As a general rule, I try to stay away from musicals. I find that the focus on song and dance is almost always a detriment to the story that’s trying to be developed. And if it’s not, then at the very least, I find the songs to be the weakest part of the story.
On top of that, I’ve never seen the first Mamma Mia!; I’ve seen bits and pieces, and all of that was enough to tell me that I probably wouldn’t like it. I also watched enough of it to know that Pierce Brosnan can’t sing, and Meryl Streep can only sing if they confine her to three or four notes (which they didn’t always do).

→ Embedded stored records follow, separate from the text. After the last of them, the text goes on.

Surrogate-model predictions for possibly hypothetical materials (not first-principles results).

Ba3O18PaTa5 (space group P321, no. 150) by ML-r2SCAN shifted to the HSE06 gap => direct absorption onset at α = 10 μm⁻¹ 5.5 eV
NaPa2Rb3Se6 (space group C2/m, no. 12) by ML-r2SCAN+rVV10 shifted to the HSE06 gap => direct absorption onset at α = 10 μm⁻¹ 4.6 eV
CsS2Sm (space group R-3m, no. 166) by ML-r2SCAN+rVV10 shifted to the HSE06 gap => direct absorption onset at α = 10 μm⁻¹ 3.7 eV
As2O7PdZn (space group Imma, no. 74) by ML-r2SCAN shifted to the HSE06 gap => direct absorption onset at α = 10 μm⁻¹ 4.4 eV
Ag2CsF10LiLu2 (space group C2/c, no. 15) by ML-r2SCAN shifted to the HSE06 gap => direct absorption onset at α = 10 μm⁻¹ 7.6 eV
rubidium indium pyrophosphate (RbInP2O7) (space group P21/c, no. 14) by ML-r2SCAN shifted to the HSE06 gap => direct absorption onset at α = 10 μm⁻¹ 7.7 eV
Cs4RbNa3H8 (space group R-3m) by ML-r2SCAN+rVV10 shifted to the HSE06 gap => direct absorption onset at α = 10 μm⁻¹ 4.3 eV
B22H34O4 (space group P-1) by ML-r2SCAN+rVV10 shifted to the HSE06 gap => direct absorption onset at α = 10 μm⁻¹ 5.8 eV
K2SF8 (space group Imm2) by ML-r2SCAN shifted to the HSE06 gap => direct absorption onset at α = 10 μm⁻¹ 8.9 eV
C26H22N4O2 (space group P-1) by ML-r2SCAN+rVV10 shifted to the HSE06 gap => direct absorption onset at α = 10 μm⁻¹ 3.2 eV
ClF3H12O3S16 (space group P-1, no. 2) by ML-r2SCAN+rVV10 shifted to the HSE06 gap => direct absorption onset at α = 10 μm⁻¹ 4.0 eV
Ca16NiO32Si7 (space group Cm, no. 8) by ML-r2SCAN shifted to the HSE06 gap => direct absorption onset at α = 10 μm⁻¹ 3.7 eV
Cs4LaY3Te2S6 (space group R-3m) by ML-r2SCAN+rVV10 shifted to the HSE06 gap => direct absorption onset at α = 10 μm⁻¹ 3.3 eV
K3O8P2Tm (space group P21/m, no. 11) by ML-r2SCAN shifted to the HSE06 gap => direct absorption onset at α = 10 μm⁻¹ 8.2 eV
CoTi2Se2(PSe4)2 (space group C2/c) by ML-r2SCAN+U shifted to the HSE06 gap => direct absorption onset at α = 10 μm⁻¹ 1.5 eV
Al6Ba9Br6Li4O17 (space group P21, no. 4) by ML-r2SCAN shifted to the HSE06 gap => direct absorption onset at α = 10 μm⁻¹ 6.5 eV
calcium peroxide (CaO2) (space group P-1, no. 2) by ML-r2SCAN shifted to the HSE06 gap => direct absorption onset at α = 10 μm⁻¹ 6.2 eV
ZrTiCo4F12 (space group P2/m) by ML-r2SCAN shifted to the HSE06 gap => direct absorption onset at α = 10 μm⁻¹ 5.2 eV
Ac2IrNiO8 (space group P-1, no. 2) by ML-r2SCAN+U shifted to the HSE06 gap => direct absorption onset at α = 10 μm⁻¹ 1.7 eV
Ca6NbO12Pu (space group P1, no. 1) by ML-r2SCAN shifted to the HSE06 gap => direct absorption onset at α = 10 μm⁻¹ 3.8 eV
CuS4SrTa (space group P21/m, no. 11) by ML-r2SCAN+rVV10 shifted to the HSE06 gap => direct absorption onset at α = 10 μm⁻¹ 3.2 eV
Cs2F6LiYb (space group P1, no. 1) by ML-r2SCAN shifted to the HSE06 gap => direct absorption onset at α = 10 μm⁻¹ 9.5 eV
Ca3Sn2Se7 (space group P63) by ML-r2SCAN+rVV10 shifted to the HSE06 gap => direct absorption onset at α = 10 μm⁻¹ 2.8 eV
Al2BaTe4 (space group I-4, no. 82) by ML-r2SCAN+rVV10 shifted to the HSE06 gap => direct absorption onset at α = 10 μm⁻¹ 3.4 eV
Th6H18FeHgN4Sb2Se5 (space group P-1) by ML-r2SCAN+rVV10 shifted to the HSE06 gap => direct absorption onset at α = 10 μm⁻¹ 2.5 eV
(C6H8N4)Br2 (space group P312) by ML-r2SCAN+rVV10 shifted to the HSE06 gap => direct absorption onset at α = 10 μm⁻¹ 4.8 eV
C16F15 (space group P-1, no. 2) by ML-r2SCAN+rVV10 shifted to the HSE06 gap => direct absorption onset at α = 10 μm⁻¹ 3.0 eV
CdCr2F12MoTl2 (space group R3m, no. 160) by ML-r2SCAN+U shifted to the HSE06 gap => direct absorption onset at α = 10 μm⁻¹ 5.5 eV
AsH28C23N3O5 (space group Cmc21) by ML-r2SCAN+rVV10 shifted to the HSE06 gap => direct absorption onset at α = 10 μm⁻¹ 4.5 eV
KCeO(AsO4) (space group C2/c) by ML-r2SCAN shifted to the HSE06 gap => direct absorption onset at α = 10 μm⁻¹ 4.7 eV
C11H13FSe4 (space group C2) by ML-r2SCAN+rVV10 shifted to the HSE06 gap => direct absorption onset at α = 10 μm⁻¹ 3.2 eV
C9H12N2O3S (space group P-1, no. 2) by ML-r2SCAN+rVV10 shifted to the HSE06 gap => direct absorption onset at α = 10 μm⁻¹ 4.2 eV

But my wife loves the original, and she really wanted to see this movie, AND I’ve been dragging my feet about seeing movies because Film Twitter has sapped all of my energy and desire to do so. So off I went.
SITWOL: Sophie plans a party honoring her mother Donna; the film simultaneously details Donna’s youth and meeting of Sophie’s three “fathers”.
“Mamma Mia! Here We Go Again” is less of a story and more of a homage to the first one. The plot is the most stretched out plot I’ve seen in quite a long time. Anything of real substance that happens in the movie takes up about thirty minutes, and the film is almost two hours long.
The reason the film takes so long is that they take a song break literally every five minutes. For those who don’t know, Mamma Mia! is a franchise that uses songs from famous singer ABBA. Every music number is a song from them, and the unchanged lyrics are supposed to lightly fit the narrative, tone, and/or feeling of the scene.
To some degree, many of these songs work in regards to setting the tone for the scene, and VERY OCCASIONALLY also further the narrative. However, I would argue that a majority of the songs do not. By the time they got to song number eight or nine, I was exhausted and irritated.
What’s even worse is that the song breaks are mostly supremely detrimental to the narrative. There are so many things in this movie that go extremely underdeveloped, and it made most of the emotional punches that they attempt feel shallow.
The movie spends a great deal of time going back to the past, where young Donna (Lily James) ends up meeting the three men she has sex with and become her daughter Sophie’s three “fathers” (I’m told that the first movie ends with the three not deciding to play the game of “who’s the father” because Sophie loves all three of them equally).
But the movie takes the “Star Wars Episode II” approach to romance: take two attractive people at a time and put them in beautiful environments, and hope that this is enough to convince the audience that the people are in love.
And while “Mama Mia! Here We Go Again” does have better acting and less cringey dialogue than Episode II, I was nevertheless unable to be convinced of the “love”.
Now, as for the Sophie (Amanda Seyfried) part of the narrative, where she tries to make a party in celebration of Donna (who’s dead now, by the way. Thank God, because I hear Meryl Streep is expensive)… it’s basically a non-story.
Here, I’ll abridge it for you:
(Spoilers ahead, but not really)
I miss dead Meryl Streep, my mom. So sad.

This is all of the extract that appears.